Reputation: 39
I'm trying to use entities to get a match on some data, and the regex seems like it doesn't really match well with other similar engines in Python or even sites like regexr.com. Here some examples:
Pattern: ([\w]{8}-[\w]{4}-[\w]{4}-[\w]{4}-[\w]{12}-[\w]{3})
String style to match: 83123e42-d9ad-a26a-b13f-b0ec91c7fedf-ABC
However, when testing this out, it gets:
@id:83123e42
@id:d9ad
@id:a26a
@id:b13f
@id:b0ec91c7fedf
@id:ABC
I've tried grouping the whole string, using string delimiters, escaping the hypens, using .{4}-
instead of \w, but all to no solid result, and often getting the exact same matching where it splits it into groups rather than one full match.
Is this a regex issue? I tried not grouping the whole string, but seem to keep running into the exact same issue, where it won't even find the last 3 letters anyway.
If Watson Assistant uses a different regex engine, is there a place with documentation that I just haven't been able to find? They seem to just assume that any normal regex will work, but skipping the hypens is strange behavior.
Upvotes: 2
Views: 2211
Reputation: 39
Ended up finding a more direct answer from an awesome helper in the Slack channel:
Turns out that something in the Watson assistant Regex doesn't recognize hyphens.
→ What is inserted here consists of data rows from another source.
Relaxed structures: MoWPt4

Biaxial strain was applied to MoWPt4 in the (100) plane. Positive strain is tensile. Indices refer to the conventional cell of the ordered crystal (C2/m). The atoms and the rest of the lattice relaxed, so that the only stress is the imposed one.

MoWPt4 (C2/m), -1.6% biaxial strain in the (100) plane, relaxed in r2SCAN (VASP):
{"group": "C2/m", "cell": {"a": 4.87, "b": 8.18, "c": 4.753, "beta": 109.57}, "sites": [["Mo", "2a", 0, 0, 0], ["Pt", "4g", 0, 0.3363, 0], ["Pt", "4h", 0, 0.1641, 0.5], ["W", "2d", 0, 0.5, 0.5]]}

MoWPt4 (C2/m), -1.6% biaxial strain in the (100) plane, relaxed in PBEsol (VASP):
{"group": "C2/m", "cell": {"a": 4.838, "b": 8.13, "c": 4.725, "beta": 109.53}, "sites": [["Mo", "2a", 0, 0, 0], ["Pt", "4g", 0, 0.3362, 0], ["Pt", "4h", 0, 0.1641, 0.5], ["W", "2d", 0, 0.5, 0.5]]}

MoWPt4 (C2/m), -0.8% biaxial strain in the (100) plane, relaxed in r2SCAN (VASP):
{"group": "C2/m", "cell": {"a": 4.85, "b": 8.247, "c": 4.791, "beta": 109.79}, "sites": [["Mo", "2a", 0, 0, 0], ["Pt", "4g", 0, 0.3366, 0], ["Pt", "4h", 0, 0.1638, 0.5], ["W", "2d", 0, 0.5, 0.5]]}

MoWPt4 (C2/m), -0.8% biaxial strain in the (100) plane, relaxed in PBEsol (VASP):
{"group": "C2/m", "cell": {"a": 4.82, "b": 8.196, "c": 4.763, "beta": 109.78}, "sites": [["Mo", "2a", 0, 0, 0], ["Pt", "4g", 0, 0.3365, 0], ["Pt", "4h", 0, 0.1638, 0.5], ["W", "2d", 0, 0.5, 0.5]]}

MoWPt4 (C2/m), +0.8% biaxial strain in the (100) plane, relaxed in r2SCAN (VASP):
{"group": "C2/m", "cell": {"a": 4.812, "b": 8.38, "c": 4.869, "beta": 110.24}, "sites": [["Mo", "2a", 0, 0, 0], ["Pt", "4g", 0, 0.3373, 0], ["Pt", "4h", 0, 0.1631, 0.5], ["W", "2d", 0, 0.5, 0.5]]}

MoWPt4 (C2/m), +0.8% biaxial strain in the (100) plane, relaxed in PBEsol (VASP):
{"group": "C2/m", "cell": {"a": 4.784, "b": 8.329, "c": 4.84, "beta": 110.24}, "sites": [["Mo", "2a", 0, 0, 0], ["Pt", "4g", 0, 0.3371, 0], ["Pt", "4h", 0, 0.1633, 0.5], ["W", "2d", 0, 0.5, 0.5]]}

MoWPt4 (C2/m), +1.6% biaxial strain in the (100) plane, relaxed in r2SCAN (VASP):
{"group": "C2/m", "cell": {"a": 4.793, "b": 8.447, "c": 4.907, "beta": 110.46}, "sites": [["Mo", "2a", 0, 0, 0], ["Pt", "4g", 0, 0.3377, 0], ["Pt", "4h", 0, 0.1628, 0.5], ["W", "2d", 0, 0.5, 0.5]]}

MoWPt4 (C2/m), +1.6% biaxial strain in the (100) plane, relaxed in PBEsol (VASP):
{"group": "C2/m", "cell": {"a": 4.766, "b": 8.395, "c": 4.878, "beta": 110.46}, "sites": [["Mo", "2a", 0, 0, 0], ["Pt", "4g", 0, 0.3375, 0], ["Pt", "4h", 0, 0.1629, 0.5], ["W", "2d", 0, 0.5, 0.5]]}

MoWPt4 (C2/m), +1.6% biaxial strain in the (100) plane, other dimensions held, relaxed in r2SCAN (VASP):
{"group": "C2/m", "cell": {"a": 4.84, "b": 8.447, "c": 4.907, "beta": 110.32}, "sites": [["Mo", "2a", 0, 0, 0], ["Pt", "4g", 0, 0.3377, 0], ["Pt", "4h", 0, 0.1628, 0.5], ["W", "2d", 0, 0.5, 0.5]]}

MoWPt4 (C2/m), +1.6% biaxial strain in the (100) plane, other dimensions held, relaxed in PBEsol (VASP):
{"group": "C2/m", "cell": {"a": 4.812, "b": 8.395, "c": 4.878, "beta": 110.32}, "sites": [["Mo", "2a", 0, 0, 0], ["Pt", "4g", 0, 0.3375, 0], ["Pt", "4h", 0, 0.163, 0.5], ["W", "2d", 0, 0.5, 0.5]]}
Relaxed structures: PtSi

Films of PtSi with (001) faces were cut to different thicknesses. Each has the bulk's composition, and bare surfaces. The in-plane lattice was held at the bulk's, and all atoms relaxed.

The (001) surface of PtSi (Pnma), 15.0 Å film, relaxed in PBE:
20
Lattice="5.6611 0 0 0 3.625 0 0 0 27.0025" pbc="T T F"
Si 3.897 0.906 6.472
Pt 5.646 2.719 7.365
Pt 2.886 2.719 7.77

He ended up working with me and showing me a bit of SpEL that I have running to assign to a context variable that I can then use.
"<? input.text.extract('(\\w{8}\\-\\w{4}\\-\\w{4}\\-\\w{4}\\-\\w{12}\\-\\w{3}[^\\w]+)', 0) ?>"
Upvotes: 1
Reputation: 17176
Citing the Watson Assistant docs for defining entities, here the relevant parts:
The regular expression engine is loosely based on the Java regular expression engine. The Watson Assistant service will produce an error if you try to upload an unsupported pattern, either via the API or from within the Watson Assistant service Tooling UI.
That section has some information on limitations and what to consider when writing regex expressions. The most significant cited are:
Entity patterns may not contain:
- Positive repetitions (for examplex*+
)
- Backreferences (for example\g1
)
- Conditional branches (for example(?(cond)true)
)
Upvotes: 0